Establish funded positions that proactively engage the resident communities, including student residents, and identity groups. These positions can help ensure resident needs are integrated into decision-making processes, directly connected to services, take special focus on seniors and other community segments, connect with and facilitate community organizing, and be tailored to expressed community needs.

  • Areas of the neighborhood have different needs and different capacities to represent these needs in public forums and decision-making processes.
  • Lower capacity in traditionally marginalized areas acts to further inequities, particularly for Oakland’s African-American community.
  • Needs to be awareness raising about what services are needed and also available already.
  • Residents have raised the issue that displacement is happening in some cases because residents are unable to take advantage of existing programs that would help to keep them in their home. For example, home repair programs exist but require bids from contractors and other initial steps that have been difficult for the most needy residents. The inability to make basic maintenance repairs coupled with predatory buyers is speeding up displacement.
  • Seniors in general could benefit from dedicated community organizers who can connect them with resources and help to seek out and develop needed programs and opportunities.
  • City and non-profit projects have struggled to engage residents meaningfully in processes, and while more work can be done to improve outreach, grassroots organizing would complement these efforts and ensure a more representative voice is presented on behalf the resident community.
  • Question of whether students and other renters feel comfortable representing their needs and engaging with decision-making processes as temporary residents and whether this limits the ability of Oakland to move new ideas forward.
  • OPDC offers a home repair program for seniors and is an administrator for the URA HAP.
  • Establish paid professional community organizing positions to proactively engage residents in specific areas.
  • Develop a role for these staff to play in addressing socioeconomic and racial inequities in these areas in partnership with other organizations, institutions, and public agencies.
  • Identify a location for them to be housed, such as a citywide non-profit, at the City of Pittsburgh, or an Oakland-based non-profit. The location where they are based and the funding for their positions could relate to the mandate they have in their work, the response from community members, and the kinds of initiatives they undertake.
  • Consider how these paid staff can engage with existing boards and decision-making processes.
  • An important aspect of the work of these positions will be to actively canvass the community about various projects and topics that are relevant at the time. This should lead to a better understanding of the true nature of consensus in the community.
  • There should be a preference for hiring residents from each community into these positions. In hiring a local resident, it’s important that they can clearly show how they are able to represent the diverse needs of their resident community. It must be avoided that they only represent the resident groups to which they are already members.

When to start: 0-2 years

Duration: Ongoing

Estimated costs: $$ (out of $$$$)

- - - -

§ **PROBLEM SET**
1) In the community organizing plan, which organization offers a home repair program for seniors?
2) Do these statements agree with the community organizing plan? (a) The proposed positions would be unpaid volunteer roles. (b) Existing home repair programs require bids from contractors. (c) The estimated cost is at the highest level on the scale.

§ **GIVEN MATERIAL**

- - - -

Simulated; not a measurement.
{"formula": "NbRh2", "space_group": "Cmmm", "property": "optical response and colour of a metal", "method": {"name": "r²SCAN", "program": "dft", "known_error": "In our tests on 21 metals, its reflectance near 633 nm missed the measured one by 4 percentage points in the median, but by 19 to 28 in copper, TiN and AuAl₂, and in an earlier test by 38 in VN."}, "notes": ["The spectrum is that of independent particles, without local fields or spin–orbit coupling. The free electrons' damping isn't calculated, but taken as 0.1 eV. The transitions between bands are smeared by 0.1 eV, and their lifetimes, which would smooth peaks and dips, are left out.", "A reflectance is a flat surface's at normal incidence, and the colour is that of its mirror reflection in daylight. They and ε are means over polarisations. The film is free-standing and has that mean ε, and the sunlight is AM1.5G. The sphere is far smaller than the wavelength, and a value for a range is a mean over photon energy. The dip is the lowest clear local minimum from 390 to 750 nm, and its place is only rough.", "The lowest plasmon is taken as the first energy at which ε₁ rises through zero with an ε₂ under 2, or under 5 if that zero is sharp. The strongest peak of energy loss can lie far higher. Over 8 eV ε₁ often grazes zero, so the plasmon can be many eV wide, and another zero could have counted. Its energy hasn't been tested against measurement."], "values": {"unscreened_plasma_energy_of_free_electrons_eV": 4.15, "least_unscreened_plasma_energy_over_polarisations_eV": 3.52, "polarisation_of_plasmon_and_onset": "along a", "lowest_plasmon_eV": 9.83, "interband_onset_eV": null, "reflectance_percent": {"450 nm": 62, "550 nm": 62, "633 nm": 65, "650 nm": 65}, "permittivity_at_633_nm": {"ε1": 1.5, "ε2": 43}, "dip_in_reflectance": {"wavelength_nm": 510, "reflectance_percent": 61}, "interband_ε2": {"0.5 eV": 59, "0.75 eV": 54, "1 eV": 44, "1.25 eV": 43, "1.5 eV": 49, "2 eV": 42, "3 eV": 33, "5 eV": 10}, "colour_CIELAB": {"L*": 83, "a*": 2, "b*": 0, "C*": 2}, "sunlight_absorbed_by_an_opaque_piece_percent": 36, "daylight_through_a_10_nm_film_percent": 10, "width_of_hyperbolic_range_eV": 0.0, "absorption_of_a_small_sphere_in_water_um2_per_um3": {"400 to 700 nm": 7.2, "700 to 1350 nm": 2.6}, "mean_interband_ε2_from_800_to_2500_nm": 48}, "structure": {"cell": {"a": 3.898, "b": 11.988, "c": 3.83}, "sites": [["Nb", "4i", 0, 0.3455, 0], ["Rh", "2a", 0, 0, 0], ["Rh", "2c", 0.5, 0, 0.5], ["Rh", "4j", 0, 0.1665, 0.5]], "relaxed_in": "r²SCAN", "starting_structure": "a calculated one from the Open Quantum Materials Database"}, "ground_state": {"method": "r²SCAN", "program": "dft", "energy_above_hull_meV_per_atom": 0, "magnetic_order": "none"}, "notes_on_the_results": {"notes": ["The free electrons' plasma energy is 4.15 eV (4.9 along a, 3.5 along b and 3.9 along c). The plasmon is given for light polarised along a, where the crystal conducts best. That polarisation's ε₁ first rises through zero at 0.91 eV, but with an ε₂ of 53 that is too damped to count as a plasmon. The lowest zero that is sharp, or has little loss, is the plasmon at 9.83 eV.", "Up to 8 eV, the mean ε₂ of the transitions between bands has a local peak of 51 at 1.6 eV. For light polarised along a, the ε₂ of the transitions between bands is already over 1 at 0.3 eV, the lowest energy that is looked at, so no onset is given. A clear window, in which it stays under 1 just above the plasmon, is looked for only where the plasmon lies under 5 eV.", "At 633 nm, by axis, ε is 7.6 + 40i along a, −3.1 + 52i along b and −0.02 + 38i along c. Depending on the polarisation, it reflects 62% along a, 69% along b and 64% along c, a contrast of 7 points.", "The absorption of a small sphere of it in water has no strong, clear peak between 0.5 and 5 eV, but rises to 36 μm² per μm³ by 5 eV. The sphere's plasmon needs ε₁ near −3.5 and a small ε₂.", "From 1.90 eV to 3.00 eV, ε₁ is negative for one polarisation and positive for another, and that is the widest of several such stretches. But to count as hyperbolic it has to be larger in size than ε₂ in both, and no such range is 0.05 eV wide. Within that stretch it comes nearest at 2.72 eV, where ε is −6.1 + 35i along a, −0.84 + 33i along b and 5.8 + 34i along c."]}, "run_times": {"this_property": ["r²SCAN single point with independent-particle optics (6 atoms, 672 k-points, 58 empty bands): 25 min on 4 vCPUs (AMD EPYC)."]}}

- - - -

§ **RESPONSES TO THE TASKS**
1) OPDC offers a home repair program for seniors.

2)
(a) No: "Establish paid professional community organizing positions to proactively engage residents in specific areas."
(b) Yes: "home repair programs exist but require bids from contractors and other initial steps"
(c) No: "Estimated costs: $$ (out of $$$$)"